___ Text passage

Question

find the value of the constant C for which the integral
from 0 to infinity of (x/(x^2+1)-C/(3x+1)) dx converges. evaluate the integral for this value of C.

Answer 1

you might want to review the condition for an expansion to be converging. i.e. the convergence test

Answer 2

after integrate, i got this 1/6 ln (x^2+1)^3/(3x+1)^2C . then, how can i get the value of C ?

Answer 3

i think you should simplify the thing up there first and check for convergence.
though since ln1=0, maybe this would work: (x^2+1)^3=(3x+1)^2C

Answer 4

maybe you confusd with my answer .. after integrate , i got \[\frac{ 1 }{ 6 }\ln[ \frac{ (x^{2} + 1)^{3}}{ (3x + 1)^{2C} } ]\]

Answer 5

then.. how to get the value of C ?

Answer 6

You forgot this: "the integral from 0 to infinity"

So it's \(\Large\displaystyle \left. \dfrac{1}{6}\ln \left|\dfrac{(x^2 - 1)^3}{(3x+1)^{2C}}\right|\right|_{0}^{\infty}\)

\(= \large\displaystyle\lim_{x \rightarrow\infty}\dfrac{1}{6}\ln \left|\dfrac{(x^2 - 1)^3}{(3x+1)^{2C}}\right| - \dfrac{1}{6}\ln \left|\dfrac{((0)^2 - 1)^3}{(3(0)+1)^{2C}}\right|\)

Second part coverges so we only have to focus on the first one.

______

▶ **List of tasks**:
**1.** Using the thread on the integral with constant C, explain in one or two sentences why Answer 6 concentrates only on the first part of its final expression.
**2.** Answer these short questions from the thread on the integral with constant C:
(a) Between which limits is the integral in the question taken?
(b) What does Answer 1 suggest reviewing?
(c) Which words does Answer 6 say were forgotten?
**3.** Does each statement below agree with the thread on the integral with constant C? Reply yes or no to each and quote the deciding words.
(a) The question also asks for the integral to be evaluated once C is known.
(b) Answer 3 recommends checking for convergence before simplifying.
(c) Answer 3 presents its equation as certain to work.

___ Given entries

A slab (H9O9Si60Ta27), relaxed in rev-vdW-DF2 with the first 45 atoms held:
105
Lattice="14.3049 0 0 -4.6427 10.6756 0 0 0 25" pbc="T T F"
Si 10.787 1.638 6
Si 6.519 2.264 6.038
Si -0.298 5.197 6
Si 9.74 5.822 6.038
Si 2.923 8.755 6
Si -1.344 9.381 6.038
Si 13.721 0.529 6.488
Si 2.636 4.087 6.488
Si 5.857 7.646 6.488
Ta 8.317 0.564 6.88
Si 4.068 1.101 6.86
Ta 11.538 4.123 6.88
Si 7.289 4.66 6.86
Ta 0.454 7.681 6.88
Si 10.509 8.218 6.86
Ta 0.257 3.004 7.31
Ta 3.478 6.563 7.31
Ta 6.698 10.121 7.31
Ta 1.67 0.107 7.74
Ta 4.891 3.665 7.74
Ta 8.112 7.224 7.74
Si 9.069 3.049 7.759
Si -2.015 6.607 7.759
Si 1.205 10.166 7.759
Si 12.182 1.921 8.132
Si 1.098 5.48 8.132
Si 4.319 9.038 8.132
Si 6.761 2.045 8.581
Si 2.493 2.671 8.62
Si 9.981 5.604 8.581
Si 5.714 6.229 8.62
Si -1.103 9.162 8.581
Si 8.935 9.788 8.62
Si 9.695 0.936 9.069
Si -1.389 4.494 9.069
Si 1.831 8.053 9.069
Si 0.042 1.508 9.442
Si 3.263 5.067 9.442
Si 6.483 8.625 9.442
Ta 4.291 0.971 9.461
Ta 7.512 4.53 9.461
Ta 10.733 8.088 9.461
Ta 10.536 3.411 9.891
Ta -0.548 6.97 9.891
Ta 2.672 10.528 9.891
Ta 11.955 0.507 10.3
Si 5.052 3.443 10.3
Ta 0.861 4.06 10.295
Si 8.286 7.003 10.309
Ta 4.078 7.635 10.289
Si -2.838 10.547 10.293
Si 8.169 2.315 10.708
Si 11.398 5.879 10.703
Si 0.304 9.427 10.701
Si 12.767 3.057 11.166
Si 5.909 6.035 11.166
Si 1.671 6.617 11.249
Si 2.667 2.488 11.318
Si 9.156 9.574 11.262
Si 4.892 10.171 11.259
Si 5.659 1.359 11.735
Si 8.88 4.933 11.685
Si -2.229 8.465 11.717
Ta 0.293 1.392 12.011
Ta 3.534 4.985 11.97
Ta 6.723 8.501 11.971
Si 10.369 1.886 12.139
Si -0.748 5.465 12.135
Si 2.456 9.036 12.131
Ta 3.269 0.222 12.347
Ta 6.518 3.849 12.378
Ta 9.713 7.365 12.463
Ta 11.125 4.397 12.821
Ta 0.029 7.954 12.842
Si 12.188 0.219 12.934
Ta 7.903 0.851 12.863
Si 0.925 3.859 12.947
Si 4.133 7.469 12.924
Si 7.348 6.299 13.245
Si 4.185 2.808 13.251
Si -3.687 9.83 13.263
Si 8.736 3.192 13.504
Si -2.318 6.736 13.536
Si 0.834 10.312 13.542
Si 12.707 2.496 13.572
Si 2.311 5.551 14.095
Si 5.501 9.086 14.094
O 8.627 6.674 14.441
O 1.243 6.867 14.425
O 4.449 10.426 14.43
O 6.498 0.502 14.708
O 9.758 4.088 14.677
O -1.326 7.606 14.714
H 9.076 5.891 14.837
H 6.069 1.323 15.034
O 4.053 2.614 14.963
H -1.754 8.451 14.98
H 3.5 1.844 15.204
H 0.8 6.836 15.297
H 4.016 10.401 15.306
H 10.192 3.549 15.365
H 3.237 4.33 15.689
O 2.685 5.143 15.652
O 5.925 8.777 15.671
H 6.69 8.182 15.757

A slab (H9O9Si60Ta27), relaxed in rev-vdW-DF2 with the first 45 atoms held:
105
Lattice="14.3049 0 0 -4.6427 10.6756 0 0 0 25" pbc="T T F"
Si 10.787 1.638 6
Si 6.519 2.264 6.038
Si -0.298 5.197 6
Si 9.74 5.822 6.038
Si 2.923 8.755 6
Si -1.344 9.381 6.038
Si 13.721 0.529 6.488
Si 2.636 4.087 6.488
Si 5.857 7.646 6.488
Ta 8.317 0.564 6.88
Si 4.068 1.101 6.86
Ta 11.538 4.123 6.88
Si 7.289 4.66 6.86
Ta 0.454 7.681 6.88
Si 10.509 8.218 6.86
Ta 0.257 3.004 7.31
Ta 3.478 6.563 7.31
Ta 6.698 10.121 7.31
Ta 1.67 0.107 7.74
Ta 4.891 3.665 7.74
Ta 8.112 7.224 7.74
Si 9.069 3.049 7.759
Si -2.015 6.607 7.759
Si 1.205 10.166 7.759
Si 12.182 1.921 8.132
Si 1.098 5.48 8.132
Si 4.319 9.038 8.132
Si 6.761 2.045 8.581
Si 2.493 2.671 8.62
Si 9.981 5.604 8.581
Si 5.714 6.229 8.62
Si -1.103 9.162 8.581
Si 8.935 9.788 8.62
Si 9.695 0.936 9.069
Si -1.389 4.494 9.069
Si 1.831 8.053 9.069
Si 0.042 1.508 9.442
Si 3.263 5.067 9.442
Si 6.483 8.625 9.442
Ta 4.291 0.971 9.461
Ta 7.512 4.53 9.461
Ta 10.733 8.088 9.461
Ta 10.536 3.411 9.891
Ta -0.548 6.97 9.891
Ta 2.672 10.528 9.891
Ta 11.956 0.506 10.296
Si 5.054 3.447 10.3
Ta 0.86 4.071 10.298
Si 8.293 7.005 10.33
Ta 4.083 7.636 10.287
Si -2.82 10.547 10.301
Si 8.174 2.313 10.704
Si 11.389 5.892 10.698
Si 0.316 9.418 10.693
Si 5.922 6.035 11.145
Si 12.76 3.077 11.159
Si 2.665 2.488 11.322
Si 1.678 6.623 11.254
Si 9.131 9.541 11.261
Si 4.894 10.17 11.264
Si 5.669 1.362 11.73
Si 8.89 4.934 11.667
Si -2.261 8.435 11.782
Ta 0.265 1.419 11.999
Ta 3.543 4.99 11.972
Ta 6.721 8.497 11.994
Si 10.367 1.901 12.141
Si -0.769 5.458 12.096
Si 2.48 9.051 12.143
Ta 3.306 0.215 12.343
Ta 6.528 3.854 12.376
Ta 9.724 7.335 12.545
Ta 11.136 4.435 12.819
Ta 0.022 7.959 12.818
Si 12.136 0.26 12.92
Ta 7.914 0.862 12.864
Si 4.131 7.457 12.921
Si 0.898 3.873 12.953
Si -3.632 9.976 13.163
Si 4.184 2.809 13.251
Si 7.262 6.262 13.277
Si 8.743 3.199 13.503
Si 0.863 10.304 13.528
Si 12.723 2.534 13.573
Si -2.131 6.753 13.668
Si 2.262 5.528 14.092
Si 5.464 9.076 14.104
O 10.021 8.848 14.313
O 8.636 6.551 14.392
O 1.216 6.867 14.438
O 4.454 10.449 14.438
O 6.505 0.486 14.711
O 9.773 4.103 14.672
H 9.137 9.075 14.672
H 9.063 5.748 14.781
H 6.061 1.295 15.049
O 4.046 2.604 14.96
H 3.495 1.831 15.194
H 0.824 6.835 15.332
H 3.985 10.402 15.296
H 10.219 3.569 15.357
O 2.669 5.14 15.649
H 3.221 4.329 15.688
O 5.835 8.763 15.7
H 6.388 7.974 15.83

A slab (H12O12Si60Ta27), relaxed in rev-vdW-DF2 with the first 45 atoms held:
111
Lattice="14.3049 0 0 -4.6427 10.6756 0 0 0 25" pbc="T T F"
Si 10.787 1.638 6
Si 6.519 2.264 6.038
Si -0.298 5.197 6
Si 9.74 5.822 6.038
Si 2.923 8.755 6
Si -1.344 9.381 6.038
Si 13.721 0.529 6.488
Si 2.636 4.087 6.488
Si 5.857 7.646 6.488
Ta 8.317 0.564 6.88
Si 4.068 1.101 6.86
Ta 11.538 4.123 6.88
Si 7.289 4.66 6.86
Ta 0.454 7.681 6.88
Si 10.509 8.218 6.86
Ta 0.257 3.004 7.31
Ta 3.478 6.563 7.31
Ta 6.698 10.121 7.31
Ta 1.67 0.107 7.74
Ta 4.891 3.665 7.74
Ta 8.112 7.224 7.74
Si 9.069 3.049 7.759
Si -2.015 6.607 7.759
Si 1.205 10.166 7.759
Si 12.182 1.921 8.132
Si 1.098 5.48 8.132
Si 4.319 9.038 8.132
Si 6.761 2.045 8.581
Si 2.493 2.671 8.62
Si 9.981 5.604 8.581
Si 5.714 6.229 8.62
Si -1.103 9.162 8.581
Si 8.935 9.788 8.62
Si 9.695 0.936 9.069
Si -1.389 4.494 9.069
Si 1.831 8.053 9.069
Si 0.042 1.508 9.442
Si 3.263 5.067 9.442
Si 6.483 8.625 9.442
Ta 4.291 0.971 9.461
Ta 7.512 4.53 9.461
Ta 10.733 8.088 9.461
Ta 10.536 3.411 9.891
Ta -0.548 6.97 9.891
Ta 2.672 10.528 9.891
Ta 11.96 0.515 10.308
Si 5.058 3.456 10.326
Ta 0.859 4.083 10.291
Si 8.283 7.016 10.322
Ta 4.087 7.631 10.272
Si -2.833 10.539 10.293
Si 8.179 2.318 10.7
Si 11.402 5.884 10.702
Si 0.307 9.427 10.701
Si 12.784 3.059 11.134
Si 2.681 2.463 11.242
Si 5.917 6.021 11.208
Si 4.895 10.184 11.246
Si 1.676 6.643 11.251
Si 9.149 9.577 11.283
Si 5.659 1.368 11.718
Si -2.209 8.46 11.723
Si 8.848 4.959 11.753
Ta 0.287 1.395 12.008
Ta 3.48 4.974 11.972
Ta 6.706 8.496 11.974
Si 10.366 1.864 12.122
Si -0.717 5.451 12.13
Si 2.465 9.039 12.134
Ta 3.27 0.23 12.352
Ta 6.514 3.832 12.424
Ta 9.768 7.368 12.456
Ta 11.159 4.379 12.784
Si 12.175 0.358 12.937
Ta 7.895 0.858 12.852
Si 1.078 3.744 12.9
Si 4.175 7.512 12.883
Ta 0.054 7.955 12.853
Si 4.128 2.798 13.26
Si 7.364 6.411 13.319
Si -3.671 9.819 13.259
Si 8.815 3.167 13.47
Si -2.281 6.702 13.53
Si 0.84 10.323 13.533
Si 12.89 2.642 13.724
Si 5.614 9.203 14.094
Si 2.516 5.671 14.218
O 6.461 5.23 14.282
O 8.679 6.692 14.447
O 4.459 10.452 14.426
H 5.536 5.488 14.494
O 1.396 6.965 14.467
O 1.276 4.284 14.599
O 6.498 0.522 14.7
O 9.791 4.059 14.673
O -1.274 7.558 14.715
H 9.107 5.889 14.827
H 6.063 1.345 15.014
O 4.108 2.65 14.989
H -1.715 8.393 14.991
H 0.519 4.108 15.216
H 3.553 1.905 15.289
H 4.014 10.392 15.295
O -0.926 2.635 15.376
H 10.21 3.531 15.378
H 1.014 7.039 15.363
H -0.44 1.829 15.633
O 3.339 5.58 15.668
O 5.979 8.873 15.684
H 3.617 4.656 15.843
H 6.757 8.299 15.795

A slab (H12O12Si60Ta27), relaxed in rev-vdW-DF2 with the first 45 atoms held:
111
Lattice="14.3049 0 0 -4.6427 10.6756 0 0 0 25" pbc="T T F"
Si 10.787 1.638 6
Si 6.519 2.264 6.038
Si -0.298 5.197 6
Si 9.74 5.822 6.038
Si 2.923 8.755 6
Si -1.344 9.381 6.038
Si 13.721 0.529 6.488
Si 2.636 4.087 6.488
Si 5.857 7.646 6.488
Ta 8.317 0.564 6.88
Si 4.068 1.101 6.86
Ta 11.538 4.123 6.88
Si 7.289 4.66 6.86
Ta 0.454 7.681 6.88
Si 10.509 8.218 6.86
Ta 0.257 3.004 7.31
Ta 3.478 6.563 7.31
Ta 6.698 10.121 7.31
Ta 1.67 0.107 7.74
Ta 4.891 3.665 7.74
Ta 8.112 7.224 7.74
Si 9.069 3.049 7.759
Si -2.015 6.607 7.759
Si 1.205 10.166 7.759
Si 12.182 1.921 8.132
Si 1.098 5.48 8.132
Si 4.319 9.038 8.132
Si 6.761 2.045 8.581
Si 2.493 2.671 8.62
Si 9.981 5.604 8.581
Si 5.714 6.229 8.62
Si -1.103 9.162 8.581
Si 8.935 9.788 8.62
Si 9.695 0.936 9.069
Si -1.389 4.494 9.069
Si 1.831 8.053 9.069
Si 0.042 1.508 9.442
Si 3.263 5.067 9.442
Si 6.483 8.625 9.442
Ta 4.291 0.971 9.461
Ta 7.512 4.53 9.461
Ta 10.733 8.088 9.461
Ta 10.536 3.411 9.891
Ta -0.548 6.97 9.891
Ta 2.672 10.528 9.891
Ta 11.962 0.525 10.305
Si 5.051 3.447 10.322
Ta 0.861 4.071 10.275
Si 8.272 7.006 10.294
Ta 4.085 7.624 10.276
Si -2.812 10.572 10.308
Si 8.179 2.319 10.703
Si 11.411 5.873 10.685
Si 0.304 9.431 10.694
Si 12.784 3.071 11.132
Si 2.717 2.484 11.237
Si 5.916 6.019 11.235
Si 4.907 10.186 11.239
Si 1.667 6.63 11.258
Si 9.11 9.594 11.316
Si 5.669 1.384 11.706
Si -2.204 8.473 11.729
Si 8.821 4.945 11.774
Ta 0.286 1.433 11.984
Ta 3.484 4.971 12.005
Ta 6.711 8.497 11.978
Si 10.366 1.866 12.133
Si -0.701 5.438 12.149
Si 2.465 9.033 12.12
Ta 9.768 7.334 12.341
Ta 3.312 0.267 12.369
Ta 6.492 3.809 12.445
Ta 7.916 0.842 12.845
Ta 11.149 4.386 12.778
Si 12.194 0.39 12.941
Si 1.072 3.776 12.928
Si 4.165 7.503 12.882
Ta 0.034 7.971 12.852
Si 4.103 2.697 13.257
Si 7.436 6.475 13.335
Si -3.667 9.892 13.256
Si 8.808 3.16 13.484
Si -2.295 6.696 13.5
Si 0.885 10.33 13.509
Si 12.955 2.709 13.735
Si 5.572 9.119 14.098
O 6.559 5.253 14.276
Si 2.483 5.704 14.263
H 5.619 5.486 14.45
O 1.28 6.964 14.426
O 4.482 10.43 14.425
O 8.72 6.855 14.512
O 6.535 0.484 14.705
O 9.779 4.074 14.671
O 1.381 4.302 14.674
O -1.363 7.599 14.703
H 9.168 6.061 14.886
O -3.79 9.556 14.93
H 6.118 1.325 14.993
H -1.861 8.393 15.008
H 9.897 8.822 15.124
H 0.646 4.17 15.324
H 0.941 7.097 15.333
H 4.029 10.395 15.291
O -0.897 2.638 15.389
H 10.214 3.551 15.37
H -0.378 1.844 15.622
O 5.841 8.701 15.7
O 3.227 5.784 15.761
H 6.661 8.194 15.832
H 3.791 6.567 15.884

______
___ Given entries

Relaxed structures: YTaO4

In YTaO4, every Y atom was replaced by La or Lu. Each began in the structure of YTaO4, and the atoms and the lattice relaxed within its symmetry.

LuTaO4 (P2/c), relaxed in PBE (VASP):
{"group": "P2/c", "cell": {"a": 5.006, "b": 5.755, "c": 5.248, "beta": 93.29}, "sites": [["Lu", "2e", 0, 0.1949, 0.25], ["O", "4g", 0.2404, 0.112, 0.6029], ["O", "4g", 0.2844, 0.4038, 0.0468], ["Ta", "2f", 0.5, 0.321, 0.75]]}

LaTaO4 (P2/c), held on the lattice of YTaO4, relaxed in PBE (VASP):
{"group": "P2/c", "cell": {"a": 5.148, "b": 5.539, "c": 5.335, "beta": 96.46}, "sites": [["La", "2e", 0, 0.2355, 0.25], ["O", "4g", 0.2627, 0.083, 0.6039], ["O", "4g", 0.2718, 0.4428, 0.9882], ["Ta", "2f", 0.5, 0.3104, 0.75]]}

______

▶ **Set of answers**:
**1.** The second part converges, so only the first part, the limit as x approaches infinity, still has to be dealt with.

**2.**
(a) From 0 to infinity.
(b) The condition for an expansion to be converging, i.e. the convergence test.
(c) "the integral from 0 to infinity"

**3.**
(a) Yes: "evaluate the integral for this value of C"
(b) No: "simplify the thing up there first and check for convergence"
(c) No: "maybe this would work"